▶ **What the exercise asks**
Locate the line bearing "6. orthorhombic GeSi2O6" in the material below, then reproduce it and each following line up to and including the line bearing "12. Mg2Cu (P6222), -2%".

▶ **Given data**
□ □ □

DFT results

Within PBE, Sn2P2Se6 (space group P21/c) is found to have a V/N of 27.2 Å³ per atom. Experimentally, it has a volume of 25.23 Å³/atom (diffraction).
K2EuGeSe5 (space group P21/c) was studied in optB86b-vdW, where its V/N equals 28.5 Å³ per atom. In the lab, K2EuGeSe5 (P21/c) shows a volume of 29.22 Å³/atom (167 K, diffraction).
σ-Ta2Al (space group P42/mnm) was studied in PBE, where its V/N equals 17.2 Å³ per atom.
Within r²SCAN0, orthorhombic ZnGeN2 is found to have a V/N of 11.2 Å³ per atom. Measurements on ZnGeN2 (Pna21) find a volume of 11.40 Å³/atom (diffraction).
Within AM05, BeI2 (space group I41/acd) (remark: it relaxed far from the starting structure) is found to have a V/N of 39.4 Å³ per atom. Experimentally, it has a volume of 33.01 Å³/atom (diffraction).
Na2CdSnS4 (space group C2) was studied in PBEsol, where its V/N equals 26.3 Å³ per atom.
Within vdW-DF-cx, Ba3Ho2P4S16 (space group Pbcn) is found to have a V/N of 24.0 Å³ per atom. Experiment gives it a volume of 24.58 Å³/atom (293 K, diffraction).
Within LAK, tetragonal Fe2B (space group I4/mcm) is found to have a V/N of 9.6 Å³ per atom. In experiments on it, the volume is 9.24 Å³/atom (diffraction).
Within r²SCAN, at 300 K with vibrations, Ba2YCu4O8 (space group Cmmm) is found to have a V/N of 13.6 Å³ per atom. As measured, it has a volume of 13.42 Å³/atom (11 K, diffraction).
monoclinic GeP (space group C2/m) was studied in MS2, where its V/N equals 23.0 Å³ per atom. When it is measured, the volume is 20.75 Å³/atom (90 K, diffraction).
YAu3 (space group Pmmn) was studied in r²SCAN+D4, where its V/N equals 19.6 Å³ per atom.
monoclinic NaNiO2 was studied in B3LYP, where its V/N equals 10.1 Å³ per atom. In the lab, NaNiO2 (C2/m) shows a volume of 9.98 Å³/atom (diffraction).
Ni2NbAl (space group Fm-3m) was studied in revTPSS, where its V/N equals 13.0 Å³ per atom.
pyrite-type ZnS2 was studied in r²SCAN+D4, where its V/N equals 17.3 Å³ per atom.
AlBr3 (space group P21/c) was studied in revPBE (remark: it relaxed far from the starting structure), where its V/N equals 67.9 Å³ per atom. In the lab, it shows a volume of 33.86 Å³/atom (diffraction).
marcasite-type RuAs2 (space group Pnnm) was studied in vdW-DF-cx, where its V/N equals 16.7 Å³ per atom. Experimentally, it has a volume of 16.61 Å³/atom (diffraction).
alpha-Y was studied in vdW-DF2, where its V/N equals 33.6 Å³ per atom. Experimentally, Y (P63/mmc) has a volume of 33.18 Å³/atom (diffraction).
Within r2SCAN, CeNiC2 (space group Amm2) is found to have a V/N of 13.2 Å³ per atom.
Within vdW-DF2, Cs2PdSe8 (space group I41/acd) is found to have a V/N of 37.4 Å³ per atom.
monoclinic B2S3 (space group P21/c) was studied in LDA, where its V/N equals 18.3 Å³ per atom. In experiments on it, the volume is 20.04 Å³/atom (diffraction).
elpasolite Cs2NaBiCl6 was studied in BLYP, where its V/N equals 35.7 Å³ per atom. As measured, it has a volume of 31.87 Å³/atom (298 K, diffraction).
Within LAK, K3B6O10Cl (space group R3m) is found to have a V/N of 12.9 Å³ per atom. Experiment gives it a volume of 12.91 Å³/atom (293 K, diffraction).
K2Mg(CO3)2 (space group R-3m) was studied in PBE0, where its V/N equals 12.3 Å³ per atom.
Within AM05, L12 TiRh3 is found to have a V/N of 13.7 Å³ per atom. Measurements on it find a volume of 13.96 Å³/atom (diffraction).
Within r²SCANh, B11 TiAg (space group P4/nmm) is found to have a V/N of 17.1 Å³ per atom. In the lab, TiAg (P4/mmm) shows a volume of 17.17 Å³/atom (diffraction).
Within LAK, AlB2-type MgB2 is found to have a V/N of 9.5 Å³ per atom. Measurements on it find a volume of 9.68 Å³/atom (diffraction).
Within rVV10, Cs2CrO4 (space group Pnma) is found to have a V/N of 21.0 Å³ per atom. Measurements on Cs2CrO4 (Pnma) find a volume of 20.71 Å³/atom (diffraction).
zinc-blende GaP (space group F-43m) was studied in revTPSS, where its V/N equals 20.4 Å³ per atom. Experiment gives it a volume of 20.24 Å³/atom (diffraction).
Within PBE0, BaSm2ZnO5 (space group Pnma) is found to have a V/N of 14.6 Å³ per atom. Experimentally, BaSm2ZnO5 (Pnma) has a volume of 14.64 Å³/atom (diffraction).
Bi2O2Se (space group I4/mmm) was studied in HSE06+D3, where its V/N equals 17.6 Å³ per atom. In the lab, Bi2O2Se (I4/mmm) shows a volume of 18.49 Å³/atom (diffraction).
Within HSE06+D3, Bi4GeTe7 (space group P-3m1) is found to have a V/N of 31.2 Å³ per atom.
Within AM05, LuNi (space group Pnma) is found to have a V/N of 18.0 Å³ per atom.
1. MnFePtNi (Cmmm): LDA a 7.158 angstrom, cell length b 10.06 angstrom, lattice parameter c 2.568 angstrom, mass per unit volume 13.09 g/cc, average nearest-neighbor distance ⟨d_NN⟩ 2.356 angstrom, distance from manganese to the closest atom in its first coordination shell 2.103 angstrom
2. orthorhombic ordered In0.75Al0.25As (Pmm2): GGA-PBE a 4.281 angstrom, cell length b 8.568 angstrom, lattice parameter c 6.061 angstrom, mass per unit volume 5.013 g/cc, average nearest-neighbor distance ⟨d_NN⟩ 2.577 angstrom
3. tetragonal BaEuZr2O6 (P4/mmm): PBE+U a 4.201 angstrom, lattice parameter c 8.400 angstrom
4. Cs2HgO2 (I4/mmm), +2% biaxial strain in the (001) plane: GGA-PBE a 4.633 angstrom, lattice parameter c 14.44 angstrom, mass per unit volume 5.339 g/cc, average nearest-neighbor distance ⟨d_NN⟩ 2.346 angstrom, distance from oxygen to the closest atom in its first coordination shell 2.001 angstrom, largest O–ligand distance in the first coordination shell 2.001 angstrom; vs measured: unstrained Cs2HgO2 (I4/mmm): a = 4.35, c = 14.51 Å (diffraction)
5. orthorhombic VNbO4 (Cmmm): GGA-PBEsol a 6.568 angstrom, cell length b 6.661 angstrom, lattice parameter c 2.954 angstrom, mass per unit volume 5.341 g/cc, average nearest-neighbor distance ⟨d_NN⟩ 1.972 angstrom
6. orthorhombic GeSi2O6 (C222): GGA-PBEsol a 5.172 angstrom, cell length b 9.084 angstrom, lattice parameter c 5.695 angstrom, mass per unit volume 2.790 g/cc, average nearest-neighbor distance ⟨d_NN⟩ 1.640 angstrom
7. tetragonal Al2NP (P-4m2), +1.6% biaxial strain in the (110) plane: GGA-PBE a 3.505 angstrom, lattice parameter c 4.994 angstrom, mass per unit volume 2.679 g/cc, average nearest-neighbor distance ⟨d_NN⟩ 2.087 angstrom, distance from nitrogen to the closest atom in its first coordination shell 2.011 angstrom, largest N–ligand distance in the first coordination shell 2.011 angstrom
8. hexagonal silicon carbide (P-6m2), -1% uniaxial strain along [1-100]: r²SCAN+rVV10 a 3.058 angstrom, lattice parameter c 6.830 angstrom, mass per unit volume 2.391 g/cc, average nearest-neighbor distance ⟨d_NN⟩ 1.768 angstrom, distance from carbon to the closest atom in its first coordination shell 1.768 angstrom, largest C–ligand distance in the first coordination shell 1.774 angstrom; vs measured: unstrained SiC (phase not stated): density 3.2 g/cm³ (fibre)
9. orthorhombic dicalcium ruthenate (Cmce): GGA-PBEsol a 12.45 angstrom, cell length b 5.235 angstrom, lattice parameter c 5.238 angstrom, mass per unit volume 4.771 g/cc, average nearest-neighbor distance ⟨d_NN⟩ 2.053 angstrom, distance from oxygen to the closest atom in its first coordination shell 1.915 angstrom
10. tetragonal RbCs4Cl3Br2 (P4/mmm): GGA-PBE a 4.235 angstrom, lattice parameter c 21.26 angstrom, mass per unit volume 3.846 g/cc, average nearest-neighbor distance ⟨d_NN⟩ 3.650 angstrom
11. monoclinic Hf3Zr2C2N3 (Cm), -1.5% biaxial strain in the (100) plane: GGA-PBE a 10.85 angstrom, cell length b 3.209 angstrom, lattice parameter c 7.871 angstrom, mass per unit volume 10.88 g/cc, average nearest-neighbor distance ⟨d_NN⟩ 2.263 angstrom, distance from zirconium to the closest atom in its first coordination shell 2.265 angstrom
12. Mg2Cu (P6222), -2% uniaxial strain along [1-100]: r²SCAN a 5.151 angstrom, lattice parameter c 13.55 angstrom, mass per unit volume 3.540 g/cc, average nearest-neighbor distance ⟨d_NN⟩ 2.660 angstrom, distance from copper to the closest atom in its first coordination shell 2.576 angstrom, largest Cu–ligand distance in the first coordination shell 2.731 angstrom
13. hexagonal Sc2GaAlO6 (P-6m2), -1.2% biaxial strain in the (11-20) plane: GGA-PBEsol a 3.237 angstrom, lattice parameter c 11.48 angstrom, mass per unit volume 4.452 g/cc, average nearest-neighbor distance ⟨d_NN⟩ 1.924 angstrom, distance from oxygen to the closest atom in its first coordination shell 1.838 angstrom, largest O–ligand distance in the first coordination shell 2.129 angstrom
14. ordered W0.5Mo0.5S2, freestanding sheet: GGA-PBE a 3.187 angstrom, cell length b 5.521 angstrom, average nearest-neighbor distance ⟨d_NN⟩ 2.414 angstrom, thickness between the outermost atoms 3.134 angstrom
15. Tl4Ga4S3Se5 (P3m1), +1% biaxial strain in the (0001) plane: PBE+D3(BJ) a 3.917 angstrom, lattice parameter c 32.02 angstrom, mass per unit volume 6.196 g/cc, average nearest-neighbor distance ⟨d_NN⟩ 2.566 angstrom, distance from selenium to the closest atom in its first coordination shell 2.523 angstrom, largest Se–ligand distance in the first coordination shell 2.687 angstrom
16. cubic perovskite cesium lead iodide, at 1 GPa: GGA-PBE a 6.276 angstrom, mass per unit volume 4.842 g/cc, average nearest-neighbor distance ⟨d_NN⟩ 3.398 angstrom, distance from iodine to the closest atom in its first coordination shell 3.138 angstrom, largest I–ligand distance in the first coordination shell 3.138 angstrom, volumetric change -5.625 %; vs measured: CsPbI3 (cubic perovskite, Pm-3m) at ambient pressure: a = 6.289 Å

□ □ □

▶ **Solution to this problem**
6. orthorhombic GeSi2O6 (C222): GGA-PBEsol a 5.172 angstrom, cell length b 9.084 angstrom, lattice parameter c 5.695 angstrom, mass per unit volume 2.790 g/cc, average nearest-neighbor distance ⟨d_NN⟩ 1.640 angstrom
7. tetragonal Al2NP (P-4m2), +1.6% biaxial strain in the (110) plane: GGA-PBE a 3.505 angstrom, lattice parameter c 4.994 angstrom, mass per unit volume 2.679 g/cc, average nearest-neighbor distance ⟨d_NN⟩ 2.087 angstrom, distance from nitrogen to the closest atom in its first coordination shell 2.011 angstrom, largest N–ligand distance in the first coordination shell 2.011 angstrom
8. hexagonal silicon carbide (P-6m2), -1% uniaxial strain along [1-100]: r²SCAN+rVV10 a 3.058 angstrom, lattice parameter c 6.830 angstrom, mass per unit volume 2.391 g/cc, average nearest-neighbor distance ⟨d_NN⟩ 1.768 angstrom, distance from carbon to the closest atom in its first coordination shell 1.768 angstrom, largest C–ligand distance in the first coordination shell 1.774 angstrom; vs measured: unstrained SiC (phase not stated): density 3.2 g/cm³ (fibre)
9. orthorhombic dicalcium ruthenate (Cmce): GGA-PBEsol a 12.45 angstrom, cell length b 5.235 angstrom, lattice parameter c 5.238 angstrom, mass per unit volume 4.771 g/cc, average nearest-neighbor distance ⟨d_NN⟩ 2.053 angstrom, distance from oxygen to the closest atom in its first coordination shell 1.915 angstrom
10. tetragonal RbCs4Cl3Br2 (P4/mmm): GGA-PBE a 4.235 angstrom, lattice parameter c 21.26 angstrom, mass per unit volume 3.846 g/cc, average nearest-neighbor distance ⟨d_NN⟩ 3.650 angstrom
11. monoclinic Hf3Zr2C2N3 (Cm), -1.5% biaxial strain in the (100) plane: GGA-PBE a 10.85 angstrom, cell length b 3.209 angstrom, lattice parameter c 7.871 angstrom, mass per unit volume 10.88 g/cc, average nearest-neighbor distance ⟨d_NN⟩ 2.263 angstrom, distance from zirconium to the closest atom in its first coordination shell 2.265 angstrom
12. Mg2Cu (P6222), -2% uniaxial strain along [1-100]: r²SCAN a 5.151 angstrom, lattice parameter c 13.55 angstrom, mass per unit volume 3.540 g/cc, average nearest-neighbor distance ⟨d_NN⟩ 2.660 angstrom, distance from copper to the closest atom in its first coordination shell 2.576 angstrom, largest Cu–ligand distance in the first coordination shell 2.731 angstrom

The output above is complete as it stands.